# PROMPT
From the data below, please reproduce exactly everything from the line that contains "Q: What does r²SCAN give for FrTaB2O6" down to the line that contains "Task: estimate the", with both ends included.

'''

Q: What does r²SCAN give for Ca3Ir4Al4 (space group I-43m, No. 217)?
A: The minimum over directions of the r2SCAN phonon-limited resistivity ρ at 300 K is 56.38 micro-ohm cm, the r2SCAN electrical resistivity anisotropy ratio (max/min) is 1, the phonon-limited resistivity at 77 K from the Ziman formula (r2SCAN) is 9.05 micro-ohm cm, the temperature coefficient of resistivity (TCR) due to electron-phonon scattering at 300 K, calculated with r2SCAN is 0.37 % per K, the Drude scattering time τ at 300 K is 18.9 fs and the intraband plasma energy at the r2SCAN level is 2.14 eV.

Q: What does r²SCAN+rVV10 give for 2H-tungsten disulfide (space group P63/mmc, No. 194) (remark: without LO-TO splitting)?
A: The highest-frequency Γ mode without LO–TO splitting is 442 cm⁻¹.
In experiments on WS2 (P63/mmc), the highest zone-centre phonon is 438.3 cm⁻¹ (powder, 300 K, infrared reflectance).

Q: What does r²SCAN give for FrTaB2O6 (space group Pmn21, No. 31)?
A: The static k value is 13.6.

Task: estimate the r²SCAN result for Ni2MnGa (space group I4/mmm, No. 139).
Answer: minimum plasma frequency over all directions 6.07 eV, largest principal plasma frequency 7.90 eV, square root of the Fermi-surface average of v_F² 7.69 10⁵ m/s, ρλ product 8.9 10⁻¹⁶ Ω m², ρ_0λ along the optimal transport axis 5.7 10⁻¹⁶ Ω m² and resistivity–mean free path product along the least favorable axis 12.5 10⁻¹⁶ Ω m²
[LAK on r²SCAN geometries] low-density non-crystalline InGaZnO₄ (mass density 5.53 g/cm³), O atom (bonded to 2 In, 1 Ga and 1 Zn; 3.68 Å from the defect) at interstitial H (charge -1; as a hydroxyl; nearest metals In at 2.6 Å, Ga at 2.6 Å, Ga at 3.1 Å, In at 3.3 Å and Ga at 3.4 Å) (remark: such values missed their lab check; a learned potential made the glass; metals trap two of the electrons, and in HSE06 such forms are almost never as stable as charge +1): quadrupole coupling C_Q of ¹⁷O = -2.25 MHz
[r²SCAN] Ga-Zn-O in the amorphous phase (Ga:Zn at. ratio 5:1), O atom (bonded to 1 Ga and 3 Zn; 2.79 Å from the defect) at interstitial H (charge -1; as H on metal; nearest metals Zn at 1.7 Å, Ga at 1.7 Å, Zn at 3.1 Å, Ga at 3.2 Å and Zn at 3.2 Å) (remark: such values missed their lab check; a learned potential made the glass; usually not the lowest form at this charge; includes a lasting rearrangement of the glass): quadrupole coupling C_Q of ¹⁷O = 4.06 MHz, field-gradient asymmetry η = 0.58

'''

# ANSWER SECTION
Q: What does r²SCAN give for FrTaB2O6 (space group Pmn21, No. 31)?
A: The static k value is 13.6.

Task: estimate the r²SCAN result for Ni2MnGa (space group I4/mmm, No. 139).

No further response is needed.